BRIEF>
Pick out every line in the data below that holds "rhombohedral".

(Collected data entries)
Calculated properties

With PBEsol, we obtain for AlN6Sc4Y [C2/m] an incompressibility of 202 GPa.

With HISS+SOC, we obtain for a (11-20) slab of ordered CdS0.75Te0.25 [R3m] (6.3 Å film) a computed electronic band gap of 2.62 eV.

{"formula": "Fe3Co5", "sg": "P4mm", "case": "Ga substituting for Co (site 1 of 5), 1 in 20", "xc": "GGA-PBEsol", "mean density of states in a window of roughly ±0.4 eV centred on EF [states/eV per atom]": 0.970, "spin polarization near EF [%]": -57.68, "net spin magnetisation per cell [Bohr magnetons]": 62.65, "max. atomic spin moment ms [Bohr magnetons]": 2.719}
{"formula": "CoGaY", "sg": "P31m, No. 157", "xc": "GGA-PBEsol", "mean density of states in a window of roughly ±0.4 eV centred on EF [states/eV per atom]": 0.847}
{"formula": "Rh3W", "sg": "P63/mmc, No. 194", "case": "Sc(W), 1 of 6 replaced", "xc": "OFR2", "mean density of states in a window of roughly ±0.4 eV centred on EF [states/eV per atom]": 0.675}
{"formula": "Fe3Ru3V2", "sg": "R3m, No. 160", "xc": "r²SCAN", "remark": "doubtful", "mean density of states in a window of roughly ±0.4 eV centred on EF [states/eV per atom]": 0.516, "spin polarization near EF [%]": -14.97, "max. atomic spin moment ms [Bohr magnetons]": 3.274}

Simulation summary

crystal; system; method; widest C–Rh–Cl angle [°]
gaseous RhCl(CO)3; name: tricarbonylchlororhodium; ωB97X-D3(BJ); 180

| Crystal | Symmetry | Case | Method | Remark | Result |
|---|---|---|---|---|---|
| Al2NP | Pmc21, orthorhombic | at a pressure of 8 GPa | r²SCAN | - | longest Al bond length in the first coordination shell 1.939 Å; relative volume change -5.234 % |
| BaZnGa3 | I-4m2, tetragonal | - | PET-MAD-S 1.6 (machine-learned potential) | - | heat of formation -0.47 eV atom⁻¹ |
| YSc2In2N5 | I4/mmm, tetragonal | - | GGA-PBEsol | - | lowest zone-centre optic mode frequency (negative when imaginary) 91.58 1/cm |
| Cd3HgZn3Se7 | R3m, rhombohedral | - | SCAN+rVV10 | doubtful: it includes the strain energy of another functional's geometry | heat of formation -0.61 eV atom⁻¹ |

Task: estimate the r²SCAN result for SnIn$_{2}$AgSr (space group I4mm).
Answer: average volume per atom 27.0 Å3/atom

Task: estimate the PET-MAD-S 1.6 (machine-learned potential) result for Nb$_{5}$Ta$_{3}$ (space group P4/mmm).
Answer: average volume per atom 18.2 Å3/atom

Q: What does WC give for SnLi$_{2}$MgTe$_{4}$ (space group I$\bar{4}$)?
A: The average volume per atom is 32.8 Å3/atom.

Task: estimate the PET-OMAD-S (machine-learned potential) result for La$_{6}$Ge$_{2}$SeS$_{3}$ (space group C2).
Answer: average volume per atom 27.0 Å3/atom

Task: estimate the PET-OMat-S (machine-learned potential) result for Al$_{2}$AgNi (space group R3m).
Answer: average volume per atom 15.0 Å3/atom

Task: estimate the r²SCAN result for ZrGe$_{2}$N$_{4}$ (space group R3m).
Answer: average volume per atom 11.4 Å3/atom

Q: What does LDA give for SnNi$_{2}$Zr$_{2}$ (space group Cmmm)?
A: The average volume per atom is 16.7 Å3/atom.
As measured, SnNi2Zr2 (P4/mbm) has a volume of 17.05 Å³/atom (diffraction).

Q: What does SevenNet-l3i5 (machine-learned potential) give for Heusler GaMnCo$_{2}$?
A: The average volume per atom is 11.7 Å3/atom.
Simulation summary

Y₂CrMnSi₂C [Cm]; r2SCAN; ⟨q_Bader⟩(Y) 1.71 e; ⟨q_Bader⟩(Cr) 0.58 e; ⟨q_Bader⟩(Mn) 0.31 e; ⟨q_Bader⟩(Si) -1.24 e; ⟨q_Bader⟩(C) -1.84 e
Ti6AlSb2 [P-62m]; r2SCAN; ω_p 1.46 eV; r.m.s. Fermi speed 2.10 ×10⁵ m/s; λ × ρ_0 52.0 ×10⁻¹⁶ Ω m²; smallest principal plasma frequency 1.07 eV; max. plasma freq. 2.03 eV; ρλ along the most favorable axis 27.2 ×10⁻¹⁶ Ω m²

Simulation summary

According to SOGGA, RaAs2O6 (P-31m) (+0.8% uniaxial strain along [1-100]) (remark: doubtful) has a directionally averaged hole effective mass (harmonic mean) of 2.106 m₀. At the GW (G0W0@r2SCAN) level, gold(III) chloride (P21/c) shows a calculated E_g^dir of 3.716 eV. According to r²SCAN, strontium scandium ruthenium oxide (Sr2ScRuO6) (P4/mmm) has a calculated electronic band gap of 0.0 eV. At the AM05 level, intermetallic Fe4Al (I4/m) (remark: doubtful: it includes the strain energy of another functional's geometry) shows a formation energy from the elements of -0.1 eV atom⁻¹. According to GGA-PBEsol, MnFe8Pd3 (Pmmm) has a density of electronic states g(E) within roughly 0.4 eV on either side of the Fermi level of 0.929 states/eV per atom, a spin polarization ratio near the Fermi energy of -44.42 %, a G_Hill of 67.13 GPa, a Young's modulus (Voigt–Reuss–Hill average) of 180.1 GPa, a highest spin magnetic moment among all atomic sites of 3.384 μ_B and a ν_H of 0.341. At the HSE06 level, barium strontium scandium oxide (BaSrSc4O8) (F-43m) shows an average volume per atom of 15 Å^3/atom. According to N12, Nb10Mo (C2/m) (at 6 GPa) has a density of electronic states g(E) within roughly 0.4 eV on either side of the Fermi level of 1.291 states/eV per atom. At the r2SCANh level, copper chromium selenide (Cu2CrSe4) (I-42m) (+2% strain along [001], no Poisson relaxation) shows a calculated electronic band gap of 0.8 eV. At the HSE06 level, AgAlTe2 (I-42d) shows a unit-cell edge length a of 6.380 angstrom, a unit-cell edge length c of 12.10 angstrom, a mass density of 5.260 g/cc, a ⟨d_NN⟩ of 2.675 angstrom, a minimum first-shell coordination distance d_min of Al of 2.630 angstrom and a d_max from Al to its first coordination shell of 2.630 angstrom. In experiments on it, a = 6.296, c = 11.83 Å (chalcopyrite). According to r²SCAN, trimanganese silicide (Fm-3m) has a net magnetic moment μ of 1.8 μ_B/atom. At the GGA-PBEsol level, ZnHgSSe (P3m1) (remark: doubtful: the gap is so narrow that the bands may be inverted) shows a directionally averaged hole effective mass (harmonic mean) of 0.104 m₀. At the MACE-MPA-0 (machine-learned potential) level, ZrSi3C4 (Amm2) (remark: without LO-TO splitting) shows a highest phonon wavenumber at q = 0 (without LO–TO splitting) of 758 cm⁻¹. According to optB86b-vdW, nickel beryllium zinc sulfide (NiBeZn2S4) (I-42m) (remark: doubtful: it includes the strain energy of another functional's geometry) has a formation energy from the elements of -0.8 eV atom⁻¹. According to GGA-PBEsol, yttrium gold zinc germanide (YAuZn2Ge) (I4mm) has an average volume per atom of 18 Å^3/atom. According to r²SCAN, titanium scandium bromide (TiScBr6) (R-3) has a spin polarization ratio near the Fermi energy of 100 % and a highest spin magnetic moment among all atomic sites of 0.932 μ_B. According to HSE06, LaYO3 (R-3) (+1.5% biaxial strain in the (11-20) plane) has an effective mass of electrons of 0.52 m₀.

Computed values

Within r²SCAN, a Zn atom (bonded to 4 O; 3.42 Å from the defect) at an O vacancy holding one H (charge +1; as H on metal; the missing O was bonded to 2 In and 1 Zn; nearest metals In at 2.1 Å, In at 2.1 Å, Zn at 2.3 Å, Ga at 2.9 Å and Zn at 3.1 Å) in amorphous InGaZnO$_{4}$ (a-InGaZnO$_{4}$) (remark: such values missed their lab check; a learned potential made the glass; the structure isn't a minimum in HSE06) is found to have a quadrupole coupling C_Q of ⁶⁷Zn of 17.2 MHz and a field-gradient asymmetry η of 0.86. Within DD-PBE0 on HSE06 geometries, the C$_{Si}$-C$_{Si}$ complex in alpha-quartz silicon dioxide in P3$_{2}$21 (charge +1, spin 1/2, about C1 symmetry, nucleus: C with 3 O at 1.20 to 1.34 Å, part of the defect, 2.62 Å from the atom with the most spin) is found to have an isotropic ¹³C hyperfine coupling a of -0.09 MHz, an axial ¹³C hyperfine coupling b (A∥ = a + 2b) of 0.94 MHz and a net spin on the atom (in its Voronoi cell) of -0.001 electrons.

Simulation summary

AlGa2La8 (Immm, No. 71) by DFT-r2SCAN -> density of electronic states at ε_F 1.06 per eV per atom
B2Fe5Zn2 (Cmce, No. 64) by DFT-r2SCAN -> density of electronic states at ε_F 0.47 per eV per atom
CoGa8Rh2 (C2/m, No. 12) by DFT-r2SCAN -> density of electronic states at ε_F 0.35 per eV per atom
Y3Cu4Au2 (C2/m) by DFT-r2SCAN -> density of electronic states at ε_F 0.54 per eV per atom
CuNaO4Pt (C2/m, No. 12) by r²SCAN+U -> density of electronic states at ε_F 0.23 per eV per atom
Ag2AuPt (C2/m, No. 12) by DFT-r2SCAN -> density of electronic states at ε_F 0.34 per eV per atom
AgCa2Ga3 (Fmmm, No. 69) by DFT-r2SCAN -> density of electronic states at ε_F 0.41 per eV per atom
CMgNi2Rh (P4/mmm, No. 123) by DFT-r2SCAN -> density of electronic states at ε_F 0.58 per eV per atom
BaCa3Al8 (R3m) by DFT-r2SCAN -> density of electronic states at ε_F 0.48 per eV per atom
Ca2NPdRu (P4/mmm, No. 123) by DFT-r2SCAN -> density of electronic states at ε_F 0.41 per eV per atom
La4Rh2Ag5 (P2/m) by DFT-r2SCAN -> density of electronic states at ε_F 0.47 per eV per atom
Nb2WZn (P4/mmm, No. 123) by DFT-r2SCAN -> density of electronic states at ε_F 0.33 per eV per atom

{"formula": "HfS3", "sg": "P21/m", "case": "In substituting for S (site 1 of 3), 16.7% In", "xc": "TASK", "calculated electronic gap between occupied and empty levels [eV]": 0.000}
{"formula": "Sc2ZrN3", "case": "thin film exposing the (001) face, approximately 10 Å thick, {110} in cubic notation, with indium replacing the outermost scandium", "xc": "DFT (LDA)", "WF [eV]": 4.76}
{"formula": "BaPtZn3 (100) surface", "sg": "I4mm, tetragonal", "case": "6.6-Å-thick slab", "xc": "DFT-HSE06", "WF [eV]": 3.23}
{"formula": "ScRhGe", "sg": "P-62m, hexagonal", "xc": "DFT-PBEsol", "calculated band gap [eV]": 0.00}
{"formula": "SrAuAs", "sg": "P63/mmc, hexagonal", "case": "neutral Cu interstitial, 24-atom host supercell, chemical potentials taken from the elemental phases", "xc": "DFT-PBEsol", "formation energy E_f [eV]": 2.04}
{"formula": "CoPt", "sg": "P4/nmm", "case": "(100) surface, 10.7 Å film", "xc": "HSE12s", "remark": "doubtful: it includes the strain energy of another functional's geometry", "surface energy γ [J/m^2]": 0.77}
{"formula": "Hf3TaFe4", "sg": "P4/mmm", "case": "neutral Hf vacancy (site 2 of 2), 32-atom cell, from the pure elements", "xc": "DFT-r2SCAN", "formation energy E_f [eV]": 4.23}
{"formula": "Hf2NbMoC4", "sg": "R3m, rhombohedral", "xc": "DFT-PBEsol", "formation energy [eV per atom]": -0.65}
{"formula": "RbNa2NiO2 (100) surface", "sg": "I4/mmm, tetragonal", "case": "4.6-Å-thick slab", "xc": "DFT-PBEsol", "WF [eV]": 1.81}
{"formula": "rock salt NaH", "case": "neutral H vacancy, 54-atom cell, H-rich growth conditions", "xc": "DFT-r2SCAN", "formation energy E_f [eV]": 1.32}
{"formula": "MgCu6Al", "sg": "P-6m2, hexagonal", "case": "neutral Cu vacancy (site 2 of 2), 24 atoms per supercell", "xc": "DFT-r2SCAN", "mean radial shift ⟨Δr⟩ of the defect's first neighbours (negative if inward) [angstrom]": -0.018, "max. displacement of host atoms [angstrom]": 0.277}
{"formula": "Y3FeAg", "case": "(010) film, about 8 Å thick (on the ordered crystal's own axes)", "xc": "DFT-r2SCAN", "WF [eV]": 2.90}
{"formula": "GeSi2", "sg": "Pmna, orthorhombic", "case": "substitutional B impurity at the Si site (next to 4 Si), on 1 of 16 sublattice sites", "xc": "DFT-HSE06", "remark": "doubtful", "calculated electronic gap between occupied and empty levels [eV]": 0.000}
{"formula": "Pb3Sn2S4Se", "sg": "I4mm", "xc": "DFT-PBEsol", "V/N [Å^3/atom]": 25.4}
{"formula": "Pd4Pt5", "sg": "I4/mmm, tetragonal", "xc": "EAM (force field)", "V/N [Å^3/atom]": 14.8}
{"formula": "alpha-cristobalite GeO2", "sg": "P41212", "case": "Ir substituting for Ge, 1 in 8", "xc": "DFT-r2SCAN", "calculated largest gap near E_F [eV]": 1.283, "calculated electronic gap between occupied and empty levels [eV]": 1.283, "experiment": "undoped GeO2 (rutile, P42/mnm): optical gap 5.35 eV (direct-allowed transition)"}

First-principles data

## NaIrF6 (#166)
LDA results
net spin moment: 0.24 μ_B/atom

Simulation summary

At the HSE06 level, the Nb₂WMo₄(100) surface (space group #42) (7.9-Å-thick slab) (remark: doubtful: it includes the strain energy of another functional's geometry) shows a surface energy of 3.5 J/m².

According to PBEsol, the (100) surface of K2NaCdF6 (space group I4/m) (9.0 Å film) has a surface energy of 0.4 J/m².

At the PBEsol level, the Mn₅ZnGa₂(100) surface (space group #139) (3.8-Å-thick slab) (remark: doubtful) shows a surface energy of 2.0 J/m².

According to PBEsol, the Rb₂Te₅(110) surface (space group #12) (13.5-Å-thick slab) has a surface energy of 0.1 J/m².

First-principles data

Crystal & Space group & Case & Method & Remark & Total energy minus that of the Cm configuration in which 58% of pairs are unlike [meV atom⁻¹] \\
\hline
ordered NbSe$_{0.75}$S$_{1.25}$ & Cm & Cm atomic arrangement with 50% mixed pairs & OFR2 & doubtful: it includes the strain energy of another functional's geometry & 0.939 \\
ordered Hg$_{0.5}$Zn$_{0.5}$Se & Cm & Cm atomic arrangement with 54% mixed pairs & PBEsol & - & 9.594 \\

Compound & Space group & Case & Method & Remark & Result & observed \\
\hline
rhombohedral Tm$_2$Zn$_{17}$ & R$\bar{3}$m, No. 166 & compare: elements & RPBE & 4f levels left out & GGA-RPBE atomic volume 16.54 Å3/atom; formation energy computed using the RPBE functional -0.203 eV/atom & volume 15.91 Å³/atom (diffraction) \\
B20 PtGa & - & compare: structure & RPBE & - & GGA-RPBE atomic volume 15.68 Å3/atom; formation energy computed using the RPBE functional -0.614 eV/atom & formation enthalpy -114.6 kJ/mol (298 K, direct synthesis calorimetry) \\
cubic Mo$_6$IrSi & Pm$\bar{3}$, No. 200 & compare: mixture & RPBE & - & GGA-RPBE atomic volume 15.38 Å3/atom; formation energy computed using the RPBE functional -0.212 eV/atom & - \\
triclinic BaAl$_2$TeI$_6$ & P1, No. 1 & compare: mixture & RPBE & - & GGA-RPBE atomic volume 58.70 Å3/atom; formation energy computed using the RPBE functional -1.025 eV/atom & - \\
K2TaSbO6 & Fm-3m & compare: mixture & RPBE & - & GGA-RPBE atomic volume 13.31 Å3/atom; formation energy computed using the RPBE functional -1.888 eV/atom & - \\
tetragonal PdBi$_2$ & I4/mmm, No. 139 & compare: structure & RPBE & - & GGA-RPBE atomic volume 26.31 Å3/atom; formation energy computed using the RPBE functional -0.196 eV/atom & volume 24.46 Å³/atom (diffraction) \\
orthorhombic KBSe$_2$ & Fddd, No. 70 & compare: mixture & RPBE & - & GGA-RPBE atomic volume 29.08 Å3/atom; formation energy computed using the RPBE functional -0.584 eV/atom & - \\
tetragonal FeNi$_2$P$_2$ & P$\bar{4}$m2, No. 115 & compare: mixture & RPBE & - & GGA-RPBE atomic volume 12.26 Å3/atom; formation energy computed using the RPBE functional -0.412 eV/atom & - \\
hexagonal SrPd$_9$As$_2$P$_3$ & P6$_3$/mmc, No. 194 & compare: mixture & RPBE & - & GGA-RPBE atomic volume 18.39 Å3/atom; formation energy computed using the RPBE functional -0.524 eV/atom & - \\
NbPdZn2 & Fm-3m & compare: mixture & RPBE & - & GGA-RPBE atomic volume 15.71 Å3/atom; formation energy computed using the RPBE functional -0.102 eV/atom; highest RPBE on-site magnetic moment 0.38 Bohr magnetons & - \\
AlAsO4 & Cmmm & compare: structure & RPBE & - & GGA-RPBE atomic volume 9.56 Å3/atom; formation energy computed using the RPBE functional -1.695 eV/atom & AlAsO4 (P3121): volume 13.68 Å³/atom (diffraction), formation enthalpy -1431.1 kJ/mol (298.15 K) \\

REPLY TO THE TASK>
| Cd3HgZn3Se7 | R3m, rhombohedral | - | SCAN+rVV10 | doubtful: it includes the strain energy of another functional's geometry | heat of formation -0.61 eV atom⁻¹ |
{"formula": "Hf2NbMoC4", "sg": "R3m, rhombohedral", "xc": "DFT-PBEsol", "formation energy [eV per atom]": -0.65}
rhombohedral Tm$_2$Zn$_{17}$ & R$\bar{3}$m, No. 166 & compare: elements & RPBE & 4f levels left out & GGA-RPBE atomic volume 16.54 Å3/atom; formation energy computed using the RPBE functional -0.203 eV/atom & volume 15.91 Å³/atom (diffraction) \\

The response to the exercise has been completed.